Master's thesis defense project.
The classic method of processing and extracting text from an image (OCR) in cooperation with the Entity Recognition (NER) technology in a trained algorithm based on a set of business cards.
PL: Klasyczna metoda przetwarzania oraz wyodrębniania tekstu z obrazu (OCR) we współpracy z technologią rozpoznawania jednostek (NER) w przeszkolonym algorytmie na podstawie zbioru wizytówek.
Python
Jupyter Notebook
OCR
OpenCV
Tesseract OCR
NER
Pandas
SpaCy
RegEx
Computer vision scans the document, identifies the position of the text and eventually extracts the text from the image. Natural language processing extracts units from text. The document in image form is read using OCR technology to extract text in editable form.
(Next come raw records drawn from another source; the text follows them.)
Relaxed structures from a DFT study of the reaction SiH3CH3(g) → SiH2CH3* + H* (dissociative adsorption) at the two atoms of one dimer (bare Ge and bare Ge) on clean Ge(001)-2×1

They can include metastable forms and reference structures, such as a clean host or a free molecule. Learned potentials proposed many of the starting structures, and made any amorphous part.

A slab (CGe112H38Si), relaxed in r2SCAN+rVV10 with the first 64 atoms held:
152
Lattice="16.001 0 0 0 16.001 0 0 0 27.5" pbc="T T F"
H 2 0.829 6
H 6 0.829 6
H 10.001 0.829 6
H 14.001 0.829 6
H 2 3.171 6
H 6 3.171 6
H 10.001 3.171 6
H 14.001 3.171 6
H 2 4.829 6
H 6 4.829 6
H 10.001 4.829 6
H 14.001 4.829 6
H 2 7.171 6
H 6 7.171 6
H 10.001 7.171 6
H 14.001 7.171 6
H 2 8.83 6
H 6 8.83 6
H 10.001 8.83 6
H 14.001 8.83 6
H 2 11.172 6
H 6 11.172 6
H 10.001 11.172 6
H 14.001 11.172 6
H 2 12.83 6
H 6 12.83 6
H 10.001 12.83 6
H 14.001 12.83 6
H 2 15.172 6
H 6 15.172 6
H 10.001 15.172 6
H 14.001 15.172 6
Ge 2 2 7
Ge 6 2 7
Ge 10.001 2 7
Ge 14.001 2 7
Ge 2 6 7
Ge 6 6 7
Ge 10.001 6 7
Ge 14.001 6 7
Ge 2 10.001 7
Ge 6 10.001 7
Ge 10.001 10.001 7
Ge 14.001 10.001 7
Ge 2 14.001 7
Ge 6 14.001 7
Ge 10.001 14.001 7
Ge 14.001 14.001 7
Ge 0 2 8.414
Ge 4 2 8.414
Ge 8.001 2 8.414
Ge 12.001 2 8.414
Ge 0 6 8.414
Ge 4 6 8.414
Ge 8.001 6 8.414
Ge 12.001 6 8.414
Ge 0 10.001 8.414
Ge 4 10.001 8.414
Ge 8.001 10.001 8.414
Ge 12.001 10.001 8.414
Ge 0 14.001 8.414
Ge 4 14.001 8.414
Ge 8.001 14.001 8.414
Ge 12.001 14.001 8.414
Ge 4.065 0 9.824
Ge 7.989 0 9.825
Ge 12.063 0 9.823
Ge 15.988 0.001 9.825
Ge 4.014 4.001 9.827
Ge 7.94 4.001 9.827
Ge 12.014 3.996 9.818
Ge 15.938 4 9.824
Ge 4.063 8.001 9.825
Ge 7.986 8.001 9.824
Ge 12.061 8 9.82
Ge 15.986 8.001 9.825
Ge 4.015 12 9.827
Ge 7.94 12 9.827
Ge 12.017 12.004 9.818
Ge 15.939 12.001 9.825
Ge 2.033 0 11.144
Ge 10.033 0.001 11.147
Ge 1.967 4.002 11.147
Ge 9.977 3.994 11.142
Ge 2.031 8.002 11.145
Ge 10.031 8 11.14
Ge 1.969 11.998 11.149
Ge 9.979 12.003 11.141
Ge 6.032 0.001 11.331
Ge 14.03 0.001 11.329
Ge 5.971 4.004 11.335
Ge 13.966 3.998 11.323
Ge 6.029 8.001 11.331
Ge 14.026 8 11.325
Ge 5.972 11.996 11.336
Ge 13.968 12.004 11.324
Ge 1.998 2 12.536
Ge 10 1.998 12.539
Ge 1.992 6.004 12.537
Ge 10 5.991 12.515
Ge 1.997 9.997 12.544
Ge 10 10.007 12.518
Ge 2 14.001 12.533
Ge 10.002 14.001 12.532
Ge 6.001 2.002 12.793
Ge 13.995 2.001 12.788
Ge 6.001 6.006 12.799
Ge 13.979 5.996 12.78
Ge 6.001 9.995 12.801
Ge 13.982 10.005 12.778
Ge 6.001 14 12.792
Ge 13.997 14.002 12.789
Ge 3.913 1.869 14.13
Ge 11.911 1.876 14.134
Ge 0.081 2.126 14.126
Ge 8.085 2.137 14.136
Ge 0.061 5.859 14.114
Ge 8.117 5.877 14.089
Ge 3.904 6.127 14.135
Ge 11.898 6.141 14.123
Ge 3.909 9.867 14.145
Ge 11.902 9.863 14.122
Ge 0.062 10.138 14.117
Ge 8.118 10.131 14.094
Ge 0.085 13.872 14.125
Ge 8.091 13.876 14.126
Ge 3.913 14.129 14.13
Ge 11.912 14.136 14.129
Ge 0.983 -0.001 14.916
Ge 8.988 0.007 14.919
Ge 3.008 3.996 14.917
Ge 11.005 4.008 14.906
Ge 0.921 7.997 14.896
Ge 3.011 12.001 14.918
Ge 11.017 12.001 14.9
Ge 8.964 8.003 15.019
Ge 3.374 -0.001 15.742
Ge 11.379 0.003 15.743
Ge 0.613 3.999 15.737
Ge 8.62 4.023 15.729
Ge 3.297 7.991 15.733
H 6.059 7.976 15.691
Ge 0.618 11.999 15.735
Ge 8.635 11.995 15.718
Ge 11.419 8.003 15.778
H 8.21 7.986 16.779
Si 6.674 7.979 17.033
H 6.535 10.391 17.482
H 6.451 6.684 17.717
C 6.288 9.486 18.04
H 5.221 9.498 18.274
H 6.85 9.493 18.975

A slab (CGe112H38Si), relaxed in r2SCAN+rVV10 with the first 64 atoms held:
152
Lattice="16.001 0 0 0 16.001 0 0 0 27.5" pbc="T T F"
H 2 0.829 6
H 6 0.829 6
H 10.001 0.829 6
H 14.001 0.829 6
H 2 3.171 6
H 6 3.171 6
H 10.001 3.171 6
H 14.001 3.171 6
H 2 4.829 6
H 6 4.829 6
H 10.001 4.829 6
H 14.001 4.829 6
H 2 7.171 6
H 6 7.171 6
H 10.001 7.171 6
H 14.001 7.171 6
H 2 8.83 6
H 6 8.83 6
H 10.001 8.83 6
H 14.001 8.83 6
H 2 11.172 6
H 6 11.172 6
H 10.001 11.172 6
H 14.001 11.172 6
H 2 12.83 6
H 6 12.83 6
H 10.001 12.83 6
H 14.001 12.83 6
H 2 15.172 6
H 6 15.172 6
H 10.001 15.172 6
H 14.001 15.172 6
Ge 2 2 7
Ge 6 2 7
Ge 10.001 2 7
Ge 14.001 2 7
Ge 2 6 7
Ge 6 6 7
Ge 10.001 6 7
Ge 14.001 6 7
Ge 2 10.001 7
Ge 6 10.001 7
Ge 10.001 10.001 7
Ge 14.001 10.001 7
Ge 2 14.001 7
Ge 6 14.001 7
Ge 10.001 14.001 7
Ge 14.001 14.001 7
Ge 0 2 8.414
Ge 4 2 8.414
Ge 8.001 2 8.414
Ge 12.001 2 8.414
Ge 0 6 8.414
Ge 4 6 8.414
Ge 8.001 6 8.414
Ge 12.001 6 8.414
Ge 0 10.001 8.414
Ge 4 10.001 8.414
Ge 8.001 10.001 8.414
Ge 12.001 10.001 8.414
Ge 0 14.001 8.414
Ge 4 14.001 8.414
Ge 8.001 14.001 8.414
Ge 12.001 14.001 8.414
Ge 4.065 0 9.823
Ge 7.989 0 9.824
Ge 12.065 -0.001 9.822
Ge 15.987 0 9.825
Ge 4.014 4 9.825
Ge 7.94 4.001 9.825
Ge 12.014 3.998 9.822
Ge 15.936 4.001 9.824
Ge 4.064 8 9.824
Ge 7.989 8 9.824
Ge 12.06 8 9.823
Ge 15.985 8 9.825
Ge 4.013 12.001 9.824
Ge 7.94 12.001 9.824
Ge 12.014 12.003 9.821
Ge 15.935 12.001 9.823
Ge 2.033 0.001 11.143
Ge 1.967 4 11.144
Ge 9.975 4 11.145
Ge 2.032 8.001 11.143
Ge 10.032 7.998 11.147
Ge 1.965 12.001 11.141
Ge 9.974 11.999 11.143
Ge 10.034 15.998 11.143
Ge 6.031 -0.001 11.329
Ge 14.03 0 11.33
Ge 5.971 4.003 11.33
Ge 13.968 4.002 11.329
Ge 6.031 8 11.329
Ge 14.027 8.001 11.328
Ge 5.97 12.001 11.328
Ge 13.967 12.002 11.328
Ge 1.999 2 12.534
Ge 10.004 1.996 12.53
Ge 1.995 6.001 12.534
Ge 9.991 5.994 12.532
Ge 1.993 10.001 12.532
Ge 9.992 10.004 12.528
Ge 1.998 14.001 12.531
Ge 9.999 13.999 12.534
Ge 5.998 2 12.787
Ge 13.997 2.001 12.788
Ge 6.002 6.002 12.796
Ge 13.984 6.002 12.791
Ge 5.999 10.001 12.787
Ge 13.984 10.002 12.787
Ge 6.001 14 12.791
Ge 13.995 14.001 12.791
Ge 3.913 1.876 14.128
Ge 11.913 1.87 14.129
Ge 0.083 2.129 14.126
Ge 8.088 2.121 14.118
Ge 0.076 5.869 14.123
Ge 8.101 5.868 14.114
Ge 3.911 6.135 14.129
Ge 11.898 6.146 14.133
Ge 3.91 9.882 14.121
Ge 11.899 9.864 14.128
Ge 0.073 10.134 14.121
Ge 8.098 10.135 14.1
Ge 0.083 13.872 14.125
Ge 8.086 13.865 14.13
Ge 3.912 14.136 14.126
Ge 11.909 14.13 14.132
Ge 0.983 0 14.913
Ge 3.011 4.006 14.914
Ge 11.015 4.004 14.901
Ge 0.964 8.003 14.906
Ge 3.009 12.008 14.912
Ge 11.005 11.998 14.906
Ge 8.987 15.996 14.915
Ge 8.928 8.007 15.02
Ge 3.374 0.004 15.739
Ge 11.377 0.001 15.743
Ge 0.62 4.001 15.738
Ge 8.631 3.988 15.721
Ge 3.352 8.013 15.724
Ge 0.618 12.001 15.738
Ge 8.618 11.986 15.732
Ge 11.384 8.009 15.774
H 8.009 8.18 16.704
H 6.253 5.757 17
C 6.287 6.386 17.891
H 5.434 7.067 17.866
H 9.087 6.456 18.008
Si 7.887 7.317 17.975
H 6.19 5.737 18.764
H 7.939 8.321 19.064

A slab (CGe112H38Si), relaxed in r2SCAN+rVV10 with the first 64 atoms held:
152
Lattice="16.001 0 0 0 16.001 0 0 0 27.5" pbc="T T F"
H 2 0.829 6
H 6 0.829 6
H 10.001 0.829 6
H 14.001 0.829 6
H 2 3.171 6
H 6 3.171 6
H 10.001 3.171 6
H 14.001 3.171 6
H 2 4.829 6
H 6 4.829 6
H 10.001 4.829 6
H 14.001 4.829 6
H 2 7.171 6
H 6 7.171 6
H 10.001 7.171 6
H 14.001 7.171 6
H 2 8.83 6
H 6 8.83 6
H 10.001 8.83 6
H 14.001 8.83 6
H 2 11.172 6
H 6 11.172 6
H 10.001 11.172 6
H 14.001 11.172 6
H 2 12.83 6
H 6 12.83 6
H 10.001 12.83 6
H 14.001 12.83 6
H 2 15.172 6
H 6 15.172 6
H 10.001 15.172 6
H 14.001 15.172 6
Ge 2 2 7
Ge 6 2 7
Ge 10.001 2 7
Ge 14.001 2 7
Ge 2 6 7
Ge 6 6 7
Ge 10.001 6 7
Ge 14.001 6 7
Ge 2 10.001 7
Ge 6 10.001 7
Ge 10.001 10.001 7
Ge 14.001 10.001 7
Ge 2 14.001 7
Ge 6 14.001 7
Ge 10.001 14.001 7
Ge 14.001 14.001 7
Ge 0 2 8.414
Ge 4 2 8.414
Ge 8.001 2 8.414
Ge 12.001 2 8.414
Ge 0 6 8.414
Ge 4 6 8.414
Ge 8.001 6 8.414
Ge 12.001 6 8.414
Ge 0 10.001 8.414
Ge 4 10.001 8.414
Ge 8.001 10.001 8.414
Ge 12.001 10.001 8.414
Ge 0 14.001 8.414
Ge 4 14.001 8.414
Ge 8.001 14.001 8.414
Ge 12.001 14.001 8.414
Ge 4.065 -0.001 9.823
Ge 7.989 0 9.824
Ge 12.064 -0.001 9.822
Ge 15.987 0 9.825
Ge 4.014 4 9.825
Ge 7.94 4.001 9.826
Ge 12.014 3.999 9.822
Ge 15.936 4.001 9.824
Ge 4.064 8 9.824
Ge 7.989 8 9.825
Ge 12.06 8 9.823
Ge 15.986 8 9.825
Ge 4.013 12.001 9.825
Ge 7.94 12.001 9.824
Ge 12.014 12.003 9.821
Ge 15.935 12.001 9.823
Ge 2.033 -0.001 11.143
Ge 10.034 -0.001 11.144
Ge 1.967 4.001 11.143
Ge 9.974 4.001 11.146
Ge 2.032 8.001 11.143
Ge 10.031 7.999 11.148
Ge 1.966 12.001 11.142
Ge 9.974 12.001 11.143
Ge 6.032 -0.001 11.329
Ge 14.03 0 11.329
Ge 5.972 4.002 11.331
Ge 13.968 4.002 11.329
Ge 6.031 8 11.33
Ge 14.027 8.001 11.328
Ge 5.97 12 11.329
Ge 13.968 12.002 11.327
Ge 1.997 2 12.531
Ge 10.004 1.998 12.532
Ge 1.996 6.002 12.534
Ge 9.989 5.995 12.534
Ge 1.994 10.001 12.532
Ge 9.993 10.006 12.526
Ge 1.999 14 12.532
Ge 10.001 14.002 12.534
Ge 6 2 12.788
Ge 13.996 2.001 12.787
Ge 6.002 6.001 12.797
Ge 13.986 6.002 12.79
Ge 6 10 12.789
Ge 13.986 10.002 12.785
Ge 6.001 14 12.792
Ge 13.996 14.001 12.791
Ge 3.912 1.873 14.124
Ge 11.913 1.871 14.13
Ge 0.082 2.128 14.124
Ge 8.088 2.121 14.122
Ge 0.076 5.868 14.122
Ge 8.1 5.867 14.118
Ge 3.912 6.133 14.132
Ge 11.899 6.145 14.131
Ge 3.91 9.878 14.122
Ge 11.902 9.864 14.125
Ge 0.074 10.135 14.121
Ge 8.1 10.134 14.1
Ge 0.084 13.871 14.125
Ge 8.087 13.865 14.131
Ge 3.913 14.133 14.127
Ge 11.91 14.13 14.132
Ge 0.983 0 14.912
Ge 3.01 4.002 14.911
Ge 11.015 4.004 14.903
Ge 0.966 8.002 14.906
Ge 3.009 12.005 14.913
Ge 11.007 11.997 14.904
Ge 8.988 15.995 14.916
Ge 8.934 8.007 15.021
Ge 3.374 0.004 15.738
Ge 11.379 0 15.743
Ge 0.619 4 15.736
Ge 8.631 3.988 15.726
Ge 3.354 8.011 15.728
Ge 0.617 12 15.739
Ge 8.621 11.986 15.731
Ge 11.389 8.009 15.769
H 8.05 8.196 16.713
H 6.273 5.783 17.029
C 6.304 6.433 17.905
H 5.465 7.128 17.851
H 9.107 6.459 18.02
Si 7.919 7.339 17.988
H 6.182 5.808 18.793
H 7.988 8.345 19.073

The extracted text is cleaned and passed to a learning model that is trained to recognize names. Finally, the named units from this model will be generated.
The scheme of the process and the operation of the application can be described in ten steps:
- The process of sending documents via desktop or mobile devices.
- Paper documents, submissions and emails containing scans or photos documents.
- A collection of a certain number of files containing documents as a base.
- The process of analyzing photos and scans of documents by OCR technology.
- Extraction of text from the document base.
- Generation of text data and preprocessing and data cleaning.
- Labeling test data with the BIO system for training the NER model.
- NER model training process.
- Extracting text data with named units from documents.
Use a single pipeline code file named predictions.py, with all the necessary functions. Comments are included in the code.